• [Work request] Please retype the listing below without a single change.

• [Supplied data]

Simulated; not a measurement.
{"series": "The antiphase boundary on (1 1 0), with a shift of 1/2[1 -1 1] in B2 RhAl, by normal strain", "what_changes": "the normal strain", "about": "These values are gathered from the members' own records, and the series may have further members that aren't given here. A pair of members is compared in the methods that have both. The methods disagree on it if two put it in opposite orders, each by more than any stated margin, and it's otherwise too close to tell if one is within that margin. Signs are counted likewise. A percentage is null where the mean size is within the margin. Agreement between methods doesn't show that they're right.", "quantities": [{"quantity": "the fault's energy, in mJ/m²", "methods_and_checks": [{"for": ["−3% of normal strain", "+3% of normal strain"], "about": "r²SCAN relaxed a member in the DFT code, with plane waves and PAW, and any other functional is a single point on that structure, scaled to its own volume but for HSE06 and TASK. The strain lies along the normal, with the plane's lattice held, and the crystal free to shear. Every functional's energy is at r²SCAN's constant normal stress, and counts the work done against that, which is most of the strain's effect, so their agreement on it says little. This method missed its check against measurements. On 15 faults in eight ordered metals the median error was 41% (57 mJ/m²), 13 were too high, seven of them twofold or more, and only 52 of 75 pairs were in the right order. The effect of strain or of carriers hasn't been checked against measurements."}, {"for": ["none"], "about": "r²SCAN relaxed a member in the DFT code, with plane waves and PAW, and any other functional is a single point on that structure, scaled to its own volume but for HSE06 and TASK. This method missed its check against measurements. On 15 faults in eight ordered metals the median error was 41% (57 mJ/m²), 13 were too high, seven of them twofold or more, and only 52 of 75 pairs were in the right order."}], "members": [{"member": "−3% of normal strain", "r2SCAN": 978.0, "PBEsol": 925.0, "RPBE": 832.0, "LDA": 932.0}, {"member": "none", "r2SCAN": 744.0, "PBEsol": 691.0, "RPBE": 592.0, "LDA": 698.0}, {"member": "+3% of normal strain", "r2SCAN": 534.0, "PBEsol": 485.0, "RPBE": 379.0, "LDA": 491.0}], "agreement": {"margin": 2.0, "all methods": {"on_each_member's_sign": {"agree": 3, "disagree": 0}, "on_each_pair's_order": {"agree": 3, "disagree": 0}}, "PBEsol against r2SCAN": {"on_each_member's_sign": {"agree": 3, "disagree": 0}, "on_each_pair's_order": {"agree": 3, "disagree": 0}, "mean_difference": -51.7, "mean_absolute_difference_as_percent_of_the_mean_size": 6.9, "mean_absolute_difference_in_changes_between_members_as_percent_of_their_mean_size": 0.9}, "RPBE against r2SCAN": {"on_each_member's_sign": {"agree": 3, "disagree": 0}, "on_each_pair's_order": {"agree": 3, "disagree": 0}, "mean_difference": -151.0, "mean_absolute_difference_as_percent_of_the_mean_size": 20.1, "mean_absolute_difference_in_changes_between_members_as_percent_of_their_mean_size": 2.0}, "LDA against r2SCAN": {"on_each_member's_sign": {"agree": 3, "disagree": 0}, "on_each_pair's_order": {"agree": 3, "disagree": 0}, "mean_difference": -45.0, "mean_absolute_difference_as_percent_of_the_mean_size": 6.0, "mean_absolute_difference_in_changes_between_members_as_percent_of_their_mean_size": 0.7}}}]}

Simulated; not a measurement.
{"formula": "GaTe", "space_group": "C2/m", "property": "the optical frequencies, with the atoms that move in each", "method": {"name": "lattice dynamics at Γ, starting from the crystal as relaxed in r²SCAN0", "program": "our DFT code", "run_in": "r²SCAN0", "as_run": ["Our DFT code calculated the vibrations at Γ by perturbation theory in r²SCAN0, for the relaxed crystal. The force constants come from a coarser k-mesh than usual, and are corrected by the change that r²SCAN shows between the two."], "in_general": "The harmonic frequencies at the zone centre of the primitive cell are calculated in the ground state's own method and magnetic order, for a metal or an insulator. They leave out the longitudinal shift, anharmonicity and the rest of the zone, so they can't show that a crystal is stable. Against 15 or more crystals' measurements, r²SCAN's and HSE06's highest frequency was typically 2 or 3% off, more if soft. Our DFT code gives the force constants, or VASP the forces on displaced atoms, from which our own scripts take them. The scripts impose the crystal's symmetry and the acoustic sum rule, and find the modes."}, "notes": ["Our DFT code calculated the vibrations at Γ by perturbation theory in r²SCAN0, for the relaxed crystal. The force constants come from a coarser k-mesh than usual, and are corrected by the change that r²SCAN shows between the two."], "values": {"lowest_optical_vibration_at_Γ_in_cm⁻¹": 42, "highest_vibration_at_Γ_without_the_longitudinal_shift_in_cm⁻¹": 293}, "structure": {"cell": {"a": 18.273, "b": 4.076, "c": 10.816, "beta": 107.88}, "sites": [["Ga", "4i", 0.0623, 0, 0.0834], ["Ga", "4i", 0.263, 0, 0.6954], ["Ga", "4i", 0.3604, 0, 0.586], ["Te", "4i", 0.0451, 0, 0.3207], ["Te", "4i", 0.3338, 0, 0.3322], ["Te", "4i", 0.3492, 0, 0.9421]], "relaxed_in": "r²SCAN0", "starting_structure": "a measured one from the Crystallography Open Database"}, "notes_on_the_results": {"notes": ["Optical vibrations at Γ in cm⁻¹, each with the element that has the largest share of its kinetic energy: 42 (66% Te), 45 (65% Te), 46 (62% Te), 55 (64% Te), 56 (70% Te), 59 (63% Te), 69 (66% Te), 69 (68% Te), 73 (63% Te), 78 (59% Te), 93 (82% Te), 97 (60% Te), 111 (93% Te), 117 (92% Te), 119 (97% Te), 148 (50% Ga), 157 (58% Te), 165 (58% Ga), 168 (66% Ga), 171 (63% Ga), 173 (64% Ga), 175 (64% Ga), 180 (64% Ga), 180 (65% Ga), 182 (71% Ga), 203 (72% Ga), 212 (69% Ga), 216 (76% Ga), 220 (73% Ga), 222 (81% Ga), 276 (96% Ga), 284 (95% Ga), 293 (94% Ga). In a polar crystal these are the transverse frequencies.", "Each element's frequency in cm⁻¹, if one of its atoms moved in every primitive cell, all in step, with the other atoms held, as a root mean square over sites and directions: Ga 183 and Te 119. The root mean square of all the frequencies at Γ, with the three acoustic ones as zero, is 154 cm⁻¹."]}, "run_times": {"this_calculation": ["Our DFT code, r²SCAN0 DFPT Γ-point phonons with their ground state (12 atoms, 15 k-points): 33 min on 32 vCPUs (AMD EPYC).", "Our DFT code, r²SCAN DFPT Γ-point phonons with their ground state, 2 runs (12 atoms): 8.2 min (15 k-points) and 29 min (60 k-points) on 16 vCPUs (Intel Xeon).", "Together these used 28 vCPU-hours."]}}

• [The answer]
Simulated; not a measurement.
{"series": "The antiphase boundary on (1 1 0), with a shift of 1/2[1 -1 1] in B2 RhAl, by normal strain", "what_changes": "the normal strain", "about": "These values are gathered from the members' own records, and the series may have further members that aren't given here. A pair of members is compared in the methods that have both. The methods disagree on it if two put it in opposite orders, each by more than any stated margin, and it's otherwise too close to tell if one is within that margin. Signs are counted likewise. A percentage is null where the mean size is within the margin. Agreement between methods doesn't show that they're right.", "quantities": [{"quantity": "the fault's energy, in mJ/m²", "methods_and_checks": [{"for": ["−3% of normal strain", "+3% of normal strain"], "about": "r²SCAN relaxed a member in the DFT code, with plane waves and PAW, and any other functional is a single point on that structure, scaled to its own volume but for HSE06 and TASK. The strain lies along the normal, with the plane's lattice held, and the crystal free to shear. Every functional's energy is at r²SCAN's constant normal stress, and counts the work done against that, which is most of the strain's effect, so their agreement on it says little. This method missed its check against measurements. On 15 faults in eight ordered metals the median error was 41% (57 mJ/m²), 13 were too high, seven of them twofold or more, and only 52 of 75 pairs were in the right order. The effect of strain or of carriers hasn't been checked against measurements."}, {"for": ["none"], "about": "r²SCAN relaxed a member in the DFT code, with plane waves and PAW, and any other functional is a single point on that structure, scaled to its own volume but for HSE06 and TASK. This method missed its check against measurements. On 15 faults in eight ordered metals the median error was 41% (57 mJ/m²), 13 were too high, seven of them twofold or more, and only 52 of 75 pairs were in the right order."}], "members": [{"member": "−3% of normal strain", "r2SCAN": 978.0, "PBEsol": 925.0, "RPBE": 832.0, "LDA": 932.0}, {"member": "none", "r2SCAN": 744.0, "PBEsol": 691.0, "RPBE": 592.0, "LDA": 698.0}, {"member": "+3% of normal strain", "r2SCAN": 534.0, "PBEsol": 485.0, "RPBE": 379.0, "LDA": 491.0}], "agreement": {"margin": 2.0, "all methods": {"on_each_member's_sign": {"agree": 3, "disagree": 0}, "on_each_pair's_order": {"agree": 3, "disagree": 0}}, "PBEsol against r2SCAN": {"on_each_member's_sign": {"agree": 3, "disagree": 0}, "on_each_pair's_order": {"agree": 3, "disagree": 0}, "mean_difference": -51.7, "mean_absolute_difference_as_percent_of_the_mean_size": 6.9, "mean_absolute_difference_in_changes_between_members_as_percent_of_their_mean_size": 0.9}, "RPBE against r2SCAN": {"on_each_member's_sign": {"agree": 3, "disagree": 0}, "on_each_pair's_order": {"agree": 3, "disagree": 0}, "mean_difference": -151.0, "mean_absolute_difference_as_percent_of_the_mean_size": 20.1, "mean_absolute_difference_in_changes_between_members_as_percent_of_their_mean_size": 2.0}, "LDA against r2SCAN": {"on_each_member's_sign": {"agree": 3, "disagree": 0}, "on_each_pair's_order": {"agree": 3, "disagree": 0}, "mean_difference": -45.0, "mean_absolute_difference_as_percent_of_the_mean_size": 6.0, "mean_absolute_difference_in_changes_between_members_as_percent_of_their_mean_size": 0.7}}}]}

Simulated; not a measurement.
{"formula": "GaTe", "space_group": "C2/m", "property": "the optical frequencies, with the atoms that move in each", "method": {"name": "lattice dynamics at Γ, starting from the crystal as relaxed in r²SCAN0", "program": "our DFT code", "run_in": "r²SCAN0", "as_run": ["Our DFT code calculated the vibrations at Γ by perturbation theory in r²SCAN0, for the relaxed crystal. The force constants come from a coarser k-mesh than usual, and are corrected by the change that r²SCAN shows between the two."], "in_general": "The harmonic frequencies at the zone centre of the primitive cell are calculated in the ground state's own method and magnetic order, for a metal or an insulator. They leave out the longitudinal shift, anharmonicity and the rest of the zone, so they can't show that a crystal is stable. Against 15 or more crystals' measurements, r²SCAN's and HSE06's highest frequency was typically 2 or 3% off, more if soft. Our DFT code gives the force constants, or VASP the forces on displaced atoms, from which our own scripts take them. The scripts impose the crystal's symmetry and the acoustic sum rule, and find the modes."}, "notes": ["Our DFT code calculated the vibrations at Γ by perturbation theory in r²SCAN0, for the relaxed crystal. The force constants come from a coarser k-mesh than usual, and are corrected by the change that r²SCAN shows between the two."], "values": {"lowest_optical_vibration_at_Γ_in_cm⁻¹": 42, "highest_vibration_at_Γ_without_the_longitudinal_shift_in_cm⁻¹": 293}, "structure": {"cell": {"a": 18.273, "b": 4.076, "c": 10.816, "beta": 107.88}, "sites": [["Ga", "4i", 0.0623, 0, 0.0834], ["Ga", "4i", 0.263, 0, 0.6954], ["Ga", "4i", 0.3604, 0, 0.586], ["Te", "4i", 0.0451, 0, 0.3207], ["Te", "4i", 0.3338, 0, 0.3322], ["Te", "4i", 0.3492, 0, 0.9421]], "relaxed_in": "r²SCAN0", "starting_structure": "a measured one from the Crystallography Open Database"}, "notes_on_the_results": {"notes": ["Optical vibrations at Γ in cm⁻¹, each with the element that has the largest share of its kinetic energy: 42 (66% Te), 45 (65% Te), 46 (62% Te), 55 (64% Te), 56 (70% Te), 59 (63% Te), 69 (66% Te), 69 (68% Te), 73 (63% Te), 78 (59% Te), 93 (82% Te), 97 (60% Te), 111 (93% Te), 117 (92% Te), 119 (97% Te), 148 (50% Ga), 157 (58% Te), 165 (58% Ga), 168 (66% Ga), 171 (63% Ga), 173 (64% Ga), 175 (64% Ga), 180 (64% Ga), 180 (65% Ga), 182 (71% Ga), 203 (72% Ga), 212 (69% Ga), 216 (76% Ga), 220 (73% Ga), 222 (81% Ga), 276 (96% Ga), 284 (95% Ga), 293 (94% Ga). In a polar crystal these are the transverse frequencies.", "Each element's frequency in cm⁻¹, if one of its atoms moved in every primitive cell, all in step, with the other atoms held, as a root mean square over sites and directions: Ga 183 and Te 119. The root mean square of all the frequencies at Γ, with the three acoustic ones as zero, is 154 cm⁻¹."]}, "run_times": {"this_calculation": ["Our DFT code, r²SCAN0 DFPT Γ-point phonons with their ground state (12 atoms, 15 k-points): 33 min on 32 vCPUs (AMD EPYC).", "Our DFT code, r²SCAN DFPT Γ-point phonons with their ground state, 2 runs (12 atoms): 8.2 min (15 k-points) and 29 min (60 k-points) on 16 vCPUs (Intel Xeon).", "Together these used 28 vCPU-hours."]}}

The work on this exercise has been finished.